One of the things that excited me most about moving to River John, was the ability to grow our own food in a little country garden. I soon discovered that if I used a larger lens, I could see there was much more potential for amazing fresh food just beyond our garden. In fact, a whole world of wild, freshly caught fish was minutes away in John Bay, with teams of fisherman working the seasons like clockwork to bring us tasty delights all year.
Being a newcomer, I had to learn what was in season at what time of year. The Northumberland Strait is unique (like all fishing zones), and the fresh catch is always changing. Luckily, I can rely on the locals to keep me apprised as to “what is what and who is who” in the fishing world. One of my favourite stories to tell my friends from away is one that could only happen in a small town, and it is the story that inspired this dish that has become a family and friends’ favourite.
And so, the story goes:
One day in early May, the sun was shining with good intensity, and John Bay was sparkling. It felt like a Sauvignon Blanc kind of day. I was done with the heavy red wines of winter and was ready for a crisp, tangy, refreshing white wine. So, I headed down to the NSLC to see what they had to fit the bill.
The liquor store overlooks the bay, so I couldn’t help but wonder what the boats would be hauling into the dock that day. So naturally, after my usual greetings, I asked Peter, the manager at the time, what was in season. Without hesitation he proclaimed that scallops were the catch of the day. When I asked where I could get my hands on some, almost if by cue, the store door opened and a local fisherman entered the building.

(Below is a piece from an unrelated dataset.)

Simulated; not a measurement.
{"film": "hydrogenated amorphous silicon nitride (SiN:H) with 20% H", "guest": "Cu", "charge": "0", "method": "Plane-wave PAW DFT in our DFT code, at Γ, in fixed periodic cells with one added atom of the guest. Many starts were proposed by a learned potential, and r²SCAN found every structure here, with a cutoff of 330 eV, coarse grids and a held total spin. Energies are single points at those structures, with a free spin and the program's search for lower electronic states, in r²SCAN, r²SCAN+rVV10 and PBEsol at 570 eV, and in HSE06 and DD-PBE0 at 510 eV. (The cutoffs are smooth, and the program's warnings quote their upper ends, 10% higher.) Another method may prefer another site, spin or path than r²SCAN's. DD-PBE0 is PBE0 with 1/ε∞ of exact exchange, here 0.28. A full shell with a wide gap was tested for a magnetic state only in r²SCAN. There is no spin–orbit coupling, and no thermal or zero-point term. A cell's highest filled and lowest empty Kohn–Sham levels are given where they lie at the guest, shifted for its images, which can put them outside the gap.", "cells": "The film is modelled by 5 periodic cells, with no surface, which were chosen from 12 for a low energy and a wide gap. Each was built from chosen groups, with no dangling bond, by Wooten, Winer and Weaire's bond switching on our own rough springs, at a chosen 2.5 g/cm³, so its chemistry is assumed, and a deposited film has more defects. The learned potential PET-MAD-S 1.6 then relaxed each, with or without a brief anneal, and kept whichever of 40 or more local disturbances lowered it, and r²SCAN+rVV10 relaxed it to zero stress. This record uses 4 of them. Once relaxed, the fourth has one twofold N.", "check_against_measurements": "This film and charge haven't been checked. In the method's main check, which it missed, singly charged ions' barriers in SiO₂ and As₂Se₃ were about a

Peter says, “That guy should be able to help you.” He froze like a deer in headlights as we both stared in his direction. I explained that I’d come for a nice white wine for dinner; I was told he might have some fresh scallops that would pair beautifully. I asked him where I should go to pick some up. To my surprise, he said, “Well, I’ve got some in my truck that I was going to cook up at the camp tonight.” Then he generously said I was welcome to have them.
I couldn’t believe my luck! At home, I skipped in the door with my white wine and two pounds of fresh scallops. My husband tilted his head with confusion, “What? Where did you…?”
“Only in River John,” I told him, pleased
as punch.
This scallop recipe is super easy. It takes less than 15 minutes from idea to table. I encourage you to support our local fisherman this spring. There is nothing better than fresh homegrown and home-caught food. We are so lucky to have both available in our own back yard.

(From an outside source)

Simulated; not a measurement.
{"subject": "Diffusion of one Cu adatom at a B step (with a triangular microfacet), with Zn in every second site of its edge, of Cu(111)", "series": ["Cu adatoms at a B step (with a triangular microfacet) of Cu(111), with a solute in its edge, in which the solute changes"], "substrate": "The cell has Cu₉₄Zn₂ and one adatom, in 10.07 × 11.81 Å at 90°, and is 24.2 Å high. It was cut from the fcc crystal (a = 3.561 Å in r²SCAN+rVV10), with close-packed rows along x, and its lowest 48 atoms are held. The slab is the vicinal (3 3 2) face, whose straight steps have no kinks and lie only five or six rows apart. The added element's arrangement is a chosen model, and wasn't compared with others, such as mixed, clustered or misfitted ones. The clean slab was relaxed in each semilocal method, also from one random shake, which found nothing lower by over 0.02 eV. No other reconstruction was tried, whatever the real face does.", "method": {"r²SCAN+rVV10": "Plane-wave PAW in the DFT code, with a cutoff of 450 eV (the middle of a smooth one), 3 × 3 k-points centred on Γ, Gaussian smearing of 0.15 eV extrapolated to zero, and a dipole correction. Sites and saddles were run without spin, unless a test of each found a lower magnetic state. Each site and saddle is converged to 0.03 eV/Å on DFT's own forces, and each saddle's DFT curvature along its path is negative or nearly zero, unless a doubt says otherwise. Forces had an SCF tolerance of 1e-6 eV an atom, which is looser than the default. Each energy had the default, and the program's search for lower electronic states.", "PBEsol": "Converged in the same way at its own lattice constant (+0.1%), with a cutoff of 420 eV. Its points began at r²SCAN+rVV10's, and it had no search of its own for other sites or paths.", "RPBE": "Converged in the same way at its own lattice constant (+3.2%), with a cutoff of 420 eV. Its points began at r²SCAN+rVV10's, and it had no search of its own for other sites or paths.", "search": "The learned potential PET-MAD-S v1.6.0, corrected to this case's 41 r²SCAN+rVV10 points, proposed the structures. From 23 unlike places it found 8 sites and traced 7 paths between sites, and 6 exchanges with one surface atom, of which DFT followed the lowest if it came within about 0.6 eV of the hops. Every energy here is DFT's, but which sites a saddle joins, and the stability of each point in other directions, rest on that corrected potential.", "left_out": "The energies have no zero-point or thermal part, and no spin–orbit coupling. The cell is neutral, and the surface has no defects but those named."}, "known_errors": ["Against 5 measured barriers along steps, r²SCAN+rVV10's median error is 35% (0.27 eV), and against 10 measured Ehrlich–Schwoebel barriers it is 0.15 eV (120% of their mean size), with 0.67 eV the worst. PBEsol's are 39% and 136%, and RPBE's 30% and 95%. Always guessing the median measured value would err by 18% and 0.05 eV (44%), so both miss our marks. It was noticed afterwards that one measured descent probably counts from a trap at the step's brink. Counted so, r²SCAN+rVV10's median error falls to 0.10 eV (85%), which still misses. Real steps have kinks, at which descent can be easier. On flat faces, mostly of metals, r²SCAN+rVV10's barriers have a median error of 28% against 84 measurements, which misses our mark of 20%.", "Against 26 measured adsorption energies of metal atoms, nearly all on metals, r²SCAN+rVV10's median error is 26% (0.53 eV; always guessing the measured median gives 15%), and it binds too strongly in 21. That misses our mark of 10%.", "A harder search from other starts, begun on another potential, was made for 7 random cases of this sort (1 slower one had not ended, and may do worse). It changed none of 27 barriers by over 0.03 eV, and 1 more had a value in only one of the searches. Rearranged structures are only met by chance, and it met one over 0.1 eV below the usual search's lowest in none of those cases.", "In 4 random cases at steps, one more layer with a finer k-mesh and more vacuum changed barriers by a mean of 0.02 eV (4% of their mean size) and at most 0.05 eV, and adsorption energies by a mean of 0.01 eV (1% or less of their mean size) and at most 0.01 eV. Wider terraces weren't tried."], "meanings": "An adsorption energy is from the clean slab and the free atom, and is negative where the atom binds. The terrace's hop runs along the step, between the first and second rows behind the edge's own. A barrier for descending counts from the lowest site at the brink, or from the terrace's if the brink has none. An Ehrlich–Schwoebel barrier is the descent's saddle less that of the terrace's hop. In an exchange the adatom takes the place of an atom of the edge, and pushes it out to the step's foot. Exchange on the terrace and along the foot isn't covered, though on some (100) faces it is the terrace's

Seared Scallops with Avocado-Lemon Sauce

Serves 4 | Prep Time: 10 mins | Cook Time: 5 mins

Avocado-Lemon Sauce

2 medium avocados
¼ cup coconut cream (the top part of the coconut milk that has separated from the water)
Juice from 1 large lemon
2 tbsp extra virgin olive oil
2 tsp toasted sesame oil
¼ jalapeño, seeded (optional)
1 clove garlic, peeled
2 tsp sea salt
1 tsp freshly ground pepper


12 large sea scallops
Pinch of sea salt
Pinch of pepper
1 tbsp avocado oil


4 radishes, thinly sliced in rounds
1 green onion, sliced in rounds
Pinch of pea shoots per plate


  1. Sauce. Combine all the ingredients in a blender and blend until smooth and creamy.
  2. Scallops. Pat dry and sprinkle with salt and pepper. Heat the avocado oil in a large sauté pan over high heat. Once the oil
    is shimmering, add the scallops, cook
    for two minutes, flip and cook for another two-to-three minutes
    (until golden brown).
  3. Plate. Spoon a large dollop of the sauce on the top edge of the plate, then drag the bottom edge of the spoon through the sauce pulling it toward the bottom of the plate (imagine a paisley pattern). Add the scallops to the plate and garnish with the pea shoots being the final touch.